Isaiah 54:10, "Though the mountains be shaken and the hills be removed, yet my unfailing love for you will not be shaken nor my covenant of peace be removed,” says the LORD, who has compassion on you.
Isn't it the truth? that somehow accusing always feels easier than being accused. We are so quick to judge.
I was in a meeting for work, where we were called on to name those students who are most deserving of recognition for certain outstanding characteristics. Something that is common for most teachers and schools to do, specifically at the end of the school year. And it seems right and fair to give "props" to those who have earned it.
But for some strange reason, I began to feel so uncomfortable about the whole thing. I guess it had to do with how much time it took to decide on some and how we didn't always agree on the "traits" we witnessed in the students. But isn't that always the case? What you may see in someone, could be something that I may never see. I might never see the good you see in "Ronnie" because my experience with him is completely different from yours. And so it becomes something that is based primarily on opinions---personal opinions... and the objectivity gets faded away.... and we are left with the role of a judge.
And that's how I felt...like a judge. And for some strange reason, I didn't feel right about it.
How can I be the judge... of what is deserving? If "so and so" is just as deserving as the other, or if they are both to a certain extent "undeserving".
It gets confusing, I know.
And why do we focus so much on giving merit to those "deserving" students, when we have those that mostly just "need" encouragement?
What are those "other" students deserving of?
Why can't we come up with an award for the students who struggle most?
I know it sounds kind of crazy.
And yet, isn't that the love of Christ? God's love is crazy!
I don't deserve His love, and yet every day I wake up to the knowledge and assurance of it.
I don't deserve His mercies, and every morning I face new ones.
I don't deserve His grace, and I am embraced by it every, every day.
I don't know if you've ever been the accused, but I know from personal experience that it is not a good feeling to be accused. And you might say, "well, did you deserve to be accused?"...That's how we justify...
Nevertheless.... have you ever been accused? Wrongly....rightly.....
It really doesn't matter because nobody likes being accused.
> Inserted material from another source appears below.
With rev-vdW-DF2, we obtain for MnLu₂GeTe₅ (space group P3m1, no. 156) a crystallographic density Dx of 7.014 g/cm³, an average nearest-neighbor distance of 2.930 angstrom, an a-axis lattice constant of 4.214 angstrom, a lattice parameter c of 17.18 angstrom and an average Lu-site bond length (6 nearest neighbors) of 3.032 angstrom. With r2SCAN, we obtain for TaVC₂ (space group P6̄m2, no. 187) a crystallographic density Dx of 10.55 g/cm³, an average nearest-neighbor distance of 2.134 angstrom, an a-axis lattice constant of 3.024 angstrom, a lattice parameter c of 5.086 angstrom and an average Ta-site bond length (6 nearest neighbors) of 2.215 angstrom.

Calculated properties

- V₂Mo₂Ge₃Si₅ (Amm2), Mn(V) center (next to 3 Ge and 7 Si), 1 out of 6: HSE12 density of states within about 0.4 eV of the Fermi level 0.229 states/eV per atom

Yet ironically enough, the reality of it is that we "all" stand accused....and convicted of our fallen selves. We don't deserve merit for any good we have ever done or could ever do. And what we really deserve, well....
You see we don't really get what we deserve, when we are in Christ.
And still we get what we don't deserve.
So maybe you think that I've taken this way out of proportion... I mean it's just some "Good Job!" awards for some well deserving kids.
Well, maybe so, but who's to say?....
And what about the motives of the heart? Well, I could never be the judge of that.